TASK DIRECTIONS =>
The required output is the complete data, repeated without alteration.

*** Opening of DATASET SECTION ***

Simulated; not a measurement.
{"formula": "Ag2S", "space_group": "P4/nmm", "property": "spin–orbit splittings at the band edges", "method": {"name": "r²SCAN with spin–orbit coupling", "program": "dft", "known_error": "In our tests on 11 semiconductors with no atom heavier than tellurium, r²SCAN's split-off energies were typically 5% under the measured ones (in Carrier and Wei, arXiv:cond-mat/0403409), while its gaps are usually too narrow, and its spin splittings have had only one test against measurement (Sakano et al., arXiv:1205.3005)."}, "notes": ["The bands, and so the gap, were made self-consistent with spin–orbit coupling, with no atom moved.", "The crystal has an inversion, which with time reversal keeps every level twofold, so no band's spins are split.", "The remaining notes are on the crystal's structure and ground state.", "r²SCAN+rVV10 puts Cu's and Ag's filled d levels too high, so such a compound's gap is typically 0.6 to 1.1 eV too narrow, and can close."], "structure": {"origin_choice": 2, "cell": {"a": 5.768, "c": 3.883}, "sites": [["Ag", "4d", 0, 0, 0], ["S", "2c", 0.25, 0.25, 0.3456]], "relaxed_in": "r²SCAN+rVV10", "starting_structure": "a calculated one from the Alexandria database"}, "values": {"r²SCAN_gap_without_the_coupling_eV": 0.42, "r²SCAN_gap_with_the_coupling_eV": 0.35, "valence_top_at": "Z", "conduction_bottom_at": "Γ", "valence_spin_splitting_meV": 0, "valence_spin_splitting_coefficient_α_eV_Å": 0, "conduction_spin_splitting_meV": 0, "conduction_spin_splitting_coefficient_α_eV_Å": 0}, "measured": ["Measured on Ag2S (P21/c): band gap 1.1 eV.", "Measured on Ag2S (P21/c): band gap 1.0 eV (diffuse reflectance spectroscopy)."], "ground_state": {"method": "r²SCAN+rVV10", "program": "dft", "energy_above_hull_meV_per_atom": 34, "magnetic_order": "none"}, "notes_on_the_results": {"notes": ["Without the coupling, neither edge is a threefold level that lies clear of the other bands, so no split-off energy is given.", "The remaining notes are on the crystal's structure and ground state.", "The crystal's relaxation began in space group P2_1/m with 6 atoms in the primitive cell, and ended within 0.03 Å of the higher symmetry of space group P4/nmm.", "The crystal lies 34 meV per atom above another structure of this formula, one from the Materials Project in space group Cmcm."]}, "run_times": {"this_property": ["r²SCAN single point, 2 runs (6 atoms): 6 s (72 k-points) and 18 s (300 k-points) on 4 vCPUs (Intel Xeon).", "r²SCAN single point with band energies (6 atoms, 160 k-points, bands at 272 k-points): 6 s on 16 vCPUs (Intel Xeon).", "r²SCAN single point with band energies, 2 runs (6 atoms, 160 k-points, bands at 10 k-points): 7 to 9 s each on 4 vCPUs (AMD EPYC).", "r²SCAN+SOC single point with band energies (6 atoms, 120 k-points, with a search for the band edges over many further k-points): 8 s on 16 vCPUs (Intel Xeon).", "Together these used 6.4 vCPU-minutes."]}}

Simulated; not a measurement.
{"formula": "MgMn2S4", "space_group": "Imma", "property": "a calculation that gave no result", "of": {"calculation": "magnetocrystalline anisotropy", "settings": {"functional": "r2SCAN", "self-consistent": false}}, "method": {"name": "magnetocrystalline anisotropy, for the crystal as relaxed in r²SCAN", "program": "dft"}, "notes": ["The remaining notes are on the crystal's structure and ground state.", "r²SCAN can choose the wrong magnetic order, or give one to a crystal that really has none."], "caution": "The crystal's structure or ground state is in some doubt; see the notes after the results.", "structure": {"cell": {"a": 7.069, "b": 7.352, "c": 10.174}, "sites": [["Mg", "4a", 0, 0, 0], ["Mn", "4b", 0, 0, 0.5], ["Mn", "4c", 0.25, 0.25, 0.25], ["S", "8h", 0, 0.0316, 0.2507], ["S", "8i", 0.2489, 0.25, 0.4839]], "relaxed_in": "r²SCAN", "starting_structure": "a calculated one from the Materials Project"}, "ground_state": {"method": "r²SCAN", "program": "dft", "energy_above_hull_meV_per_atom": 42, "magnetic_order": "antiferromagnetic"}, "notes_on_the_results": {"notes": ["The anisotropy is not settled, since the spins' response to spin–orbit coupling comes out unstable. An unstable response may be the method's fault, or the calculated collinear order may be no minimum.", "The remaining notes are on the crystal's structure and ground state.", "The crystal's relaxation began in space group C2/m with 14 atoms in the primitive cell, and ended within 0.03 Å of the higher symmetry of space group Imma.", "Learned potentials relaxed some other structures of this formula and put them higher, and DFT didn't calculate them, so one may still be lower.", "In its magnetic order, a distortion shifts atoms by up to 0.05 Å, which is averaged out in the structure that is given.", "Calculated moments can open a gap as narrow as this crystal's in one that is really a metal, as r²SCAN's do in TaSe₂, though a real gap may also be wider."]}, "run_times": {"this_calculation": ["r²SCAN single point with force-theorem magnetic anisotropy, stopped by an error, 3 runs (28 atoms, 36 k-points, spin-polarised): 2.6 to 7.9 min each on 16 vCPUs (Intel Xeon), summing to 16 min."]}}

*** Close of DATASET SECTION ***

WORKED SOLUTION =>
Simulated; not a measurement.
{"formula": "Ag2S", "space_group": "P4/nmm", "property": "spin–orbit splittings at the band edges", "method": {"name": "r²SCAN with spin–orbit coupling", "program": "dft", "known_error": "In our tests on 11 semiconductors with no atom heavier than tellurium, r²SCAN's split-off energies were typically 5% under the measured ones (in Carrier and Wei, arXiv:cond-mat/0403409), while its gaps are usually too narrow, and its spin splittings have had only one test against measurement (Sakano et al., arXiv:1205.3005)."}, "notes": ["The bands, and so the gap, were made self-consistent with spin–orbit coupling, with no atom moved.", "The crystal has an inversion, which with time reversal keeps every level twofold, so no band's spins are split.", "The remaining notes are on the crystal's structure and ground state.", "r²SCAN+rVV10 puts Cu's and Ag's filled d levels too high, so such a compound's gap is typically 0.6 to 1.1 eV too narrow, and can close."], "structure": {"origin_choice": 2, "cell": {"a": 5.768, "c": 3.883}, "sites": [["Ag", "4d", 0, 0, 0], ["S", "2c", 0.25, 0.25, 0.3456]], "relaxed_in": "r²SCAN+rVV10", "starting_structure": "a calculated one from the Alexandria database"}, "values": {"r²SCAN_gap_without_the_coupling_eV": 0.42, "r²SCAN_gap_with_the_coupling_eV": 0.35, "valence_top_at": "Z", "conduction_bottom_at": "Γ", "valence_spin_splitting_meV": 0, "valence_spin_splitting_coefficient_α_eV_Å": 0, "conduction_spin_splitting_meV": 0, "conduction_spin_splitting_coefficient_α_eV_Å": 0}, "measured": ["Measured on Ag2S (P21/c): band gap 1.1 eV.", "Measured on Ag2S (P21/c): band gap 1.0 eV (diffuse reflectance spectroscopy)."], "ground_state": {"method": "r²SCAN+rVV10", "program": "dft", "energy_above_hull_meV_per_atom": 34, "magnetic_order": "none"}, "notes_on_the_results": {"notes": ["Without the coupling, neither edge is a threefold level that lies clear of the other bands, so no split-off energy is given.", "The remaining notes are on the crystal's structure and ground state.", "The crystal's relaxation began in space group P2_1/m with 6 atoms in the primitive cell, and ended within 0.03 Å of the higher symmetry of space group P4/nmm.", "The crystal lies 34 meV per atom above another structure of this formula, one from the Materials Project in space group Cmcm."]}, "run_times": {"this_property": ["r²SCAN single point, 2 runs (6 atoms): 6 s (72 k-points) and 18 s (300 k-points) on 4 vCPUs (Intel Xeon).", "r²SCAN single point with band energies (6 atoms, 160 k-points, bands at 272 k-points): 6 s on 16 vCPUs (Intel Xeon).", "r²SCAN single point with band energies, 2 runs (6 atoms, 160 k-points, bands at 10 k-points): 7 to 9 s each on 4 vCPUs (AMD EPYC).", "r²SCAN+SOC single point with band energies (6 atoms, 120 k-points, with a search for the band edges over many further k-points): 8 s on 16 vCPUs (Intel Xeon).", "Together these used 6.4 vCPU-minutes."]}}

Simulated; not a measurement.
{"formula": "MgMn2S4", "space_group": "Imma", "property": "a calculation that gave no result", "of": {"calculation": "magnetocrystalline anisotropy", "settings": {"functional": "r2SCAN", "self-consistent": false}}, "method": {"name": "magnetocrystalline anisotropy, for the crystal as relaxed in r²SCAN", "program": "dft"}, "notes": ["The remaining notes are on the crystal's structure and ground state.", "r²SCAN can choose the wrong magnetic order, or give one to a crystal that really has none."], "caution": "The crystal's structure or ground state is in some doubt; see the notes after the results.", "structure": {"cell": {"a": 7.069, "b": 7.352, "c": 10.174}, "sites": [["Mg", "4a", 0, 0, 0], ["Mn", "4b", 0, 0, 0.5], ["Mn", "4c", 0.25, 0.25, 0.25], ["S", "8h", 0, 0.0316, 0.2507], ["S", "8i", 0.2489, 0.25, 0.4839]], "relaxed_in": "r²SCAN", "starting_structure": "a calculated one from the Materials Project"}, "ground_state": {"method": "r²SCAN", "program": "dft", "energy_above_hull_meV_per_atom": 42, "magnetic_order": "antiferromagnetic"}, "notes_on_the_results": {"notes": ["The anisotropy is not settled, since the spins' response to spin–orbit coupling comes out unstable. An unstable response may be the method's fault, or the calculated collinear order may be no minimum.", "The remaining notes are on the crystal's structure and ground state.", "The crystal's relaxation began in space group C2/m with 14 atoms in the primitive cell, and ended within 0.03 Å of the higher symmetry of space group Imma.", "Learned potentials relaxed some other structures of this formula and put them higher, and DFT didn't calculate them, so one may still be lower.", "In its magnetic order, a distortion shifts atoms by up to 0.05 Å, which is averaged out in the structure that is given.", "Calculated moments can open a gap as narrow as this crystal's in one that is really a metal, as r²SCAN's do in TaSe₂, though a real gap may also be wider."]}, "run_times": {"this_calculation": ["r²SCAN single point with force-theorem magnetic anisotropy, stopped by an error, 3 runs (28 atoms, 36 k-points, spin-polarised): 2.6 to 7.9 min each on 16 vCPUs (Intel Xeon), summing to 16 min."]}}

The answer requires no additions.